Revenue Management Has Come to Student Housing
Using revenue management software on your student housing properties to ensure the best pricing is more important than ever. With so much attention being placed on rental rates these days, student housing owners and operators can no longer price student properties using conventional or more “static” methods. Patterned after the technology used to price airline tickets and hotel rooms, these software programs weigh competitors’ rental rates, market conditions, seasonal trends and other variables to recommend the highest feasible rent for each apartment at a given time.
Among the technology’s biggest proponents is Katy Smerko, National Director of Leasing and Marketing for Campus Advantage. She took part in a session at the 2013 NAA Student Housing Conference & Exposition back in February, titled “Better Pricing Power in Student Housing.” She stated, “What we discussed was pricing power -- not necessarily going in and setting flat rates at the beginning of the season. We talked about closely monitoring your lease-up so that you can increase revenue throughout the leasing season. It’s important to really be aware of what is going on in your market and at your property to be able to do that.”
Campus Advantage is a third-party provider of student housing, with nearly 50 properties nationwide. “We rolled the revenue management program out about a couple of years ago at three of our assets that we manage. This year, we rolled it out at an additional seven properties that Campus Advantage manages.”

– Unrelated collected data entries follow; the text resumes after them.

Relaxed structures from a DFT study of As on N's site in Si2CN4 (Aea2)

They can include metastable forms and reference structures, such as a clean host or a free molecule. Learned potentials proposed many of the starting structures, and made any amorphous part.

A periodic cell (AsC12N47Si24), relaxed in r2SCAN:
84
Lattice="10.9346 0 0 5.4673 -6.963 -7.2743 5.4673 6.963 -7.2743" pbc="T T T"
C 16.386 0.034 -14.335
N 13.828 -1.151 -11.873
N 19.359 -1.182 -11.895
C 13.665 0.044 -11.871
C 19.046 -0.019 -11.856
N 18.729 1.142 -11.771
N 13.507 1.239 -11.803
Si 7.691 -4.138 -9.714
Si 13.155 -4.15 -9.704
Si 10.431 -2.797 -9.723
Si 15.871 -2.821 -9.708
Si 16.96 2.776 -9.737
Si 11.457 2.863 -9.722
Si 8.712 4.137 -9.71
Si 14.223 4.147 -9.7
N 10.761 -1.159 -9.479
C 10.933 0.034 -9.517
C 16.427 -0.027 -9.472
N 16.686 1.144 -9.476
N 11.1 1.228 -9.495
N 16.168 -1.199 -9.4
N 11.648 -3.75 -8.956
N 17.121 -3.747 -8.963
N 8.92 -3.18 -8.97
N 12.965 3.227 -8.961
N 15.697 3.634 -8.963
N 10.232 3.81 -8.956
N 14.373 -3.201 -8.946
N 7.512 3.167 -8.945
Si 11.48 -4.119 -7.285
Si 5.984 -4.034 -7.273
Si 8.752 -2.822 -7.295
Si 14.181 -2.764 -7.29
Si 7.732 2.756 -7.285
Si 13.133 2.851 -7.293
Si 15.943 3.891 -7.299
Si 10.395 4.178 -7.284
N 13.626 -1.179 -7.109
C 8.309 -0.016 -7.091
C 13.58 0.025 -7.099
N 8.333 1.19 -7.101
N 5.746 5.427 -7.122
N 11.056 -5.732 -7.031
N 8.298 -1.219 -7.023
N 13.513 1.228 -7.036
N 10.774 5.801 -7.032
C 5.54 6.594 -7.011
As 15.711 -5.814 -6.528
N 7.533 -3.791 -6.545
N 13.005 -3.795 -6.528
N 10.269 -3.138 -6.538
N 15.738 -2.947 -6.547
N 6.173 2.889 -6.526
N 11.631 3.224 -6.533
N 8.876 3.818 -6.534
N 14.404 3.774 -6.543
Si 13.108 -4.171 -4.853
Si 7.666 -4.108 -4.856
Si 10.401 -2.775 -4.859
Si 11.483 2.857 -4.859
Si 14.244 4.149 -4.867
Si 8.741 4.186 -4.859
Si 4.904 -2.762 -4.837
Si 6.045 2.76 -4.814
N 10.77 -1.15 -4.609
C 10.939 0.043 -4.628
N 11.105 1.236 -4.587
N 5.12 -1.146 -4.425
C 5.43 0.015 -4.43
N 5.725 1.179 -4.345
N 6.163 -3.697 -4.112
N 11.612 -3.744 -4.111
N 3.416 -3.243 -4.102
N 8.883 -3.126 -4.115
N 7.549 3.2 -4.103
N 13.01 3.195 -4.119
N 4.826 3.787 -4.13
N 10.263 3.826 -4.116
N 2.831 -1.204 -2.218
C 2.706 -0.005 -2.222
C 8.265 -0.001 -2.173
N 2.571 1.193 -2.168
N 7.999 1.172 -2.211
N 8.53 -1.177 -2.083

A periodic cell (AsC12N47Si24, charge +2), relaxed in r2SCAN:
84
Lattice="10.9346 0 0 5.4673 -6.963 -7.2743 5.4673 6.963 -7.2743" pbc="T T T"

With the program, student housing properties can guarantee a rate as “the best price today,” while adding a sense of security by providing them with printed quotes. This locks in the rate even if the price on that room increases because of demand. In addition, students are also given a sense of urgency, knowing that the quoted price is only for a limited time. It encourages faster leasing decisions at a better price, which in turn helps operators reach your occupancy goals more quickly and at the highest possible rents. When student housing communities use the program, beds are always optimally priced based on the owner’s objectives, internal supply and demand characteristics, and market conditions.
Smerko remarked, “Leading the market is always a nice thing. But if you are right in the middle, you know that your price is probably just about where it needs to be. Basically, the biggest thing with revenue management is changing the way we internally think about leasing. For so many years, the thinking has been: ‘The first property that fills up … wins!’ With revenue management, you are definitely holding on to certain unit types that you know you can fill later in the season – studios, one-bedrooms, things that people really want. So, you kind of hold on to those units, because you know you can charge more at the end of the season when no one else has them. It’s changing the way you think about leasing, in general. As long as you know your market and there’s always going to be people there in the summer, you’re going to be able to go ahead and fill up those units, as well.”
She continued, “It’s a little bit of a change in how you do things. And it can be a little gut-wrenching on some properties when you are seeing lower numbers than you had the year before. But just know that you’re going to be able to make those up in the summer. I think the biggest benefit is the increased revenue and really being able to look at your rates -- not only against your comps, but against yourself and knowing that, ‘OK, we have a few of these units left and we can raise them $10 because no one else in the market has any.’ ”
Revenue management software is about a lot more than just price. Advanced users of the programs leverage the data from their system to uncover performance drivers that have nothing to do with pricing -- organizational effectiveness, product quality, and so forth.
Looking ahead, Smerko is feeling upbeat about the future of revenue management. “I think it is going to become more and more popular,” he stated. “I think people are looking a lot closer at their revenue and not necessarily their occupancy. You might have a really high occupancy rate, but you filled up at rates that were much lower than everybody else in the market. It’s definitely the wave of the future. We’re going to see a lot of sites going to this. The software has been around for quite some time for conventional properties. But it hasn’t been in the student housing market as much. The companies will be pushing themselves to understand student housing in order to come into this arena.”